Not to call Mr. Urey a liar, but I have to wonder if he's ever been to Corinth. In the first century, it was a center for industry, it's true, but they also had 20,000 Jews in their population of over 100,000. There was a synagogue as well as a number of pagan temples. And the Apostle Paul spent 18 months there, teaching and preaching and building up a community of neophyte Christians. To say the people weren't interested in their souls as well as their wallets is to demean them unjustly. Their city is as exquisite as the Athenian ruins, but not quite as well preserved. 

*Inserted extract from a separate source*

- RbKSe: ML-estimated formation enthalpy ~ -1.3 eV/atom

formula & space group & functional & result \\
\hline
NbGeS3 & P21/m & ML-r2SCAN meta-GGA & resistivity–mean free path product (ρλ) 37.0 ×10⁻¹⁶ Ω m² \\
orthorhombic WRhIr$_4$ & Cmmm, #65 & ML-r2SCAN meta-GGA & electronic density of states at the Fermi level N(E$_F$) 0.583 per eV per atom \\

Before we reached Corinth, we stopped to see a rather modern wonder that was first proposed in ancient times--the Corinth Canal. Nero actually started the project, physically breaking ground and removing the first bucket of earth himself, but the canal died when he did. Finally, it was completed in 1893 after 11 years work by the same company that began and failed to finish the Suez Canal! 
The canal is 4 miles long and connects the Aegean Sea and Ionian Sea and separates the Peleponnese peninsula from the rest of mainland Greece. Ships can't exceed 15,000 tons, 58 ft beams and can only have a draft of 24 feet. 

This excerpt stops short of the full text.